== Supplied text ==
Databricks Community

dpc · ‎09-23-2024

Hello

We have a development, a test and a production environment

How do you generally deploy DDL changes?

So, alter a table in development and apply to test then production

e.g.

table1 has column1, column2, column3

I add column4

I now want to deploy this change to production

I also want to retain data

Thanks.

filipniziol · ‎09-23-2024

Hi @dpc ,

Managing DDL changes accross environments (dev, test, prod) will be a part of your CI/CD pipeline.
Create a Deployments folder, with subfolders. Each deployment will be represented by a timestamped folder. Example folder structure:

/Deployments
    /Deployments_20240924
        /01_add_column4_table1.sql
        /02_alter_other_table.sql
    /Deployments_20240930
        /01_create_new_table.sql
        /02_update_table1.sql

Inside the folder, each script (e.g., 01_add_column4_table1.sql) represents individual DDL changes (like adding a column or altering a table).
===
▸ **Exercise description**: According to the forum thread on deploying DDL changes, what does each script inside the folder represent?
== Study material ==
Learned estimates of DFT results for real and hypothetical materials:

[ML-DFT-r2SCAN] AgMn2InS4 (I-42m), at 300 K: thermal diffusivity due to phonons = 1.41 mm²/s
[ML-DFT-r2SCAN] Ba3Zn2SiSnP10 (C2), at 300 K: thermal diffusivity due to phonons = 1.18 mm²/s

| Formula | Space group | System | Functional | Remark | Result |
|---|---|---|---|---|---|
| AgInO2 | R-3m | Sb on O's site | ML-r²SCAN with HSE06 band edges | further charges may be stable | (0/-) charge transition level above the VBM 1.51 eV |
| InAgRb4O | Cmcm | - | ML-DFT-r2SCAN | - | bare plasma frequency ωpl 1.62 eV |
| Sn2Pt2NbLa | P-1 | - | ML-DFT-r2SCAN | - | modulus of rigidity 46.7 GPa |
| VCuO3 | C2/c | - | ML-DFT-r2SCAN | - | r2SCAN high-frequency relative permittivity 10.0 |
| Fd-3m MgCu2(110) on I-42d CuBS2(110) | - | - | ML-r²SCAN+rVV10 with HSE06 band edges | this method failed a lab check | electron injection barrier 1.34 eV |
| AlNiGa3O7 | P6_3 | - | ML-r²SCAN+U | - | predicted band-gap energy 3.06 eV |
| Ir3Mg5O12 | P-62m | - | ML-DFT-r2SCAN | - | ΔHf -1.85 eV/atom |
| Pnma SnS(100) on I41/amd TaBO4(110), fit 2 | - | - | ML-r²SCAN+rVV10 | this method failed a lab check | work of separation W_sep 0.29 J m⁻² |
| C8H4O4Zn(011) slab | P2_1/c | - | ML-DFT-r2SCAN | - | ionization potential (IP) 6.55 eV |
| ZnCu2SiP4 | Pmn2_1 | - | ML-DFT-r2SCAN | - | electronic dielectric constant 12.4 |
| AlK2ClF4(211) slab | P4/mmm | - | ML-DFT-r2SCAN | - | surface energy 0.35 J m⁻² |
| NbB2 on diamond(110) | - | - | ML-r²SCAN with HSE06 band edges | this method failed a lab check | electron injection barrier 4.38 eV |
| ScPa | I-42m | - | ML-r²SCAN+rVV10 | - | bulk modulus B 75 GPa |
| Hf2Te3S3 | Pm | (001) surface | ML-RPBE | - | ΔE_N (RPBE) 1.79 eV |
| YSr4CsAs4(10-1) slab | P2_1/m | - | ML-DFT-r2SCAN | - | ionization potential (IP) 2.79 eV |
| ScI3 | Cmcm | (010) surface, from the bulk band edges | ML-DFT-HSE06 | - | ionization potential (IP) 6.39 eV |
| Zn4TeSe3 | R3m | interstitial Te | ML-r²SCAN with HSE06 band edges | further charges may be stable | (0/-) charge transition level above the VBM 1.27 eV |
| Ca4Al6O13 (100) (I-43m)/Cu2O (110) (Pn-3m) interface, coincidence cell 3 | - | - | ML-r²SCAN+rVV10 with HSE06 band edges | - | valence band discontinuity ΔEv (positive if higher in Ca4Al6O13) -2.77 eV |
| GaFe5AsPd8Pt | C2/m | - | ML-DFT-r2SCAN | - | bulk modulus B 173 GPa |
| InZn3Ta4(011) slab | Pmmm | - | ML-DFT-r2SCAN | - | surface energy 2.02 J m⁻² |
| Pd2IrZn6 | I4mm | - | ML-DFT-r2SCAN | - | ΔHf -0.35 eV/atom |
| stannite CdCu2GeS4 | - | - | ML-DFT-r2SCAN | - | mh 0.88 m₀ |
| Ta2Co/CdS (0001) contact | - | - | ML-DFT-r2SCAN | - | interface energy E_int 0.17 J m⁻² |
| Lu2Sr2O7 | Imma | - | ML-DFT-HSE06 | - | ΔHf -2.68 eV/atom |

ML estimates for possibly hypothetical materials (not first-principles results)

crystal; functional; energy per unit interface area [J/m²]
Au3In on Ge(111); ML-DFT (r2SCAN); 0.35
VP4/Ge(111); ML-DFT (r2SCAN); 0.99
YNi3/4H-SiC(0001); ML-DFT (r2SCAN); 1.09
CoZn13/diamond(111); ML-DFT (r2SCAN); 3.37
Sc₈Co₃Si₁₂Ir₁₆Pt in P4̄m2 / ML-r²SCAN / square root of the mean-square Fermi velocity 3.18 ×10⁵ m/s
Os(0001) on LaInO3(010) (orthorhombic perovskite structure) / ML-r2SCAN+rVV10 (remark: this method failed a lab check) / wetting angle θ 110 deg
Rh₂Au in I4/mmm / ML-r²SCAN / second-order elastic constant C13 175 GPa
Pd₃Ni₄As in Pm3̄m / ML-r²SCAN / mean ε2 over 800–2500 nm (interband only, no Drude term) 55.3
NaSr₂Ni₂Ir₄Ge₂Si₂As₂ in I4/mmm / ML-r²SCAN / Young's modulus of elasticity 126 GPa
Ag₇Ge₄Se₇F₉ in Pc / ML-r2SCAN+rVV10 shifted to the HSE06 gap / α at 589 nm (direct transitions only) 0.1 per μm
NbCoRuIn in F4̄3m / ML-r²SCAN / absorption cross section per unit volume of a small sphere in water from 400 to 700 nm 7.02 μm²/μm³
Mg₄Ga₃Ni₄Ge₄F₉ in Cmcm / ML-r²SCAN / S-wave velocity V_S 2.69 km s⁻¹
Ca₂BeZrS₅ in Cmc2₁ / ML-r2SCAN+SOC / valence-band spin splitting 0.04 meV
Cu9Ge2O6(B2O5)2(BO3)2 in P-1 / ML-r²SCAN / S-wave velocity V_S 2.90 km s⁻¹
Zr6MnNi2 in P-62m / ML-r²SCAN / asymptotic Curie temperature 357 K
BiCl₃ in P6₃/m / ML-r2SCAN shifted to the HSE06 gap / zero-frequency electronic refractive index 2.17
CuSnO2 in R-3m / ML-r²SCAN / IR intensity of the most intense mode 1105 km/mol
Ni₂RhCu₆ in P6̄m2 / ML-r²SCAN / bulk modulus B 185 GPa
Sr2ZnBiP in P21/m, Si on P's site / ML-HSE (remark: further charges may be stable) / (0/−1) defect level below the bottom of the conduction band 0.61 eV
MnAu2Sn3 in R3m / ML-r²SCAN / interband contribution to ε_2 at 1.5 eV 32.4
===
== Study material ==
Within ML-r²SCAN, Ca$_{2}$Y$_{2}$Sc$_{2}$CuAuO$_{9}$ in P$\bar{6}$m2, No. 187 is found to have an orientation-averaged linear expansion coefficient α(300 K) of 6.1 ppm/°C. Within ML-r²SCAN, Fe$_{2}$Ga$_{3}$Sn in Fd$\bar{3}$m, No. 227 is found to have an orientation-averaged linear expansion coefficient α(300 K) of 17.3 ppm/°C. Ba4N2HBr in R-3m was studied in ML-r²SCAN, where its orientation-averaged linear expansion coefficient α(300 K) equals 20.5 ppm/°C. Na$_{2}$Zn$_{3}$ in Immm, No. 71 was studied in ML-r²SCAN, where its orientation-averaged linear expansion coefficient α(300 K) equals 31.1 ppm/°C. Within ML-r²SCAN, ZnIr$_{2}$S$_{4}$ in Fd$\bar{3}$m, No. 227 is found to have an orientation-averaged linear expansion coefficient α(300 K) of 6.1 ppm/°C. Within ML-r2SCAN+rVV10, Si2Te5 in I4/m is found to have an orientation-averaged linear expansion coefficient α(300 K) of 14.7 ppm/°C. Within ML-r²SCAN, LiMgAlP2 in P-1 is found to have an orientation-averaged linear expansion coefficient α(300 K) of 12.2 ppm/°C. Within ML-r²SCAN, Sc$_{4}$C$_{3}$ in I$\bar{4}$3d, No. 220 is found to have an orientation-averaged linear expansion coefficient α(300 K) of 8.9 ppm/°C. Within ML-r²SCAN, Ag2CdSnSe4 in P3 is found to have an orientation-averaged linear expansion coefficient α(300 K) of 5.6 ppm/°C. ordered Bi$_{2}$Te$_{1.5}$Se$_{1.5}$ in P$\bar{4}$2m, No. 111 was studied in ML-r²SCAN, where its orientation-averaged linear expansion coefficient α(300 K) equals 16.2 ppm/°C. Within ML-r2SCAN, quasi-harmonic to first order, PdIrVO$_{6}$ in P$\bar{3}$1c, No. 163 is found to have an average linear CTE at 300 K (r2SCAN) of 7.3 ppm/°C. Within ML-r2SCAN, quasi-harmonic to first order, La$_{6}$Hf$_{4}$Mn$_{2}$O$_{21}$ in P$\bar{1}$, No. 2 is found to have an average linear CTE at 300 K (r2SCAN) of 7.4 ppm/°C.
===
▸ **Written answer**: Individual DDL changes, like adding a column or altering a table.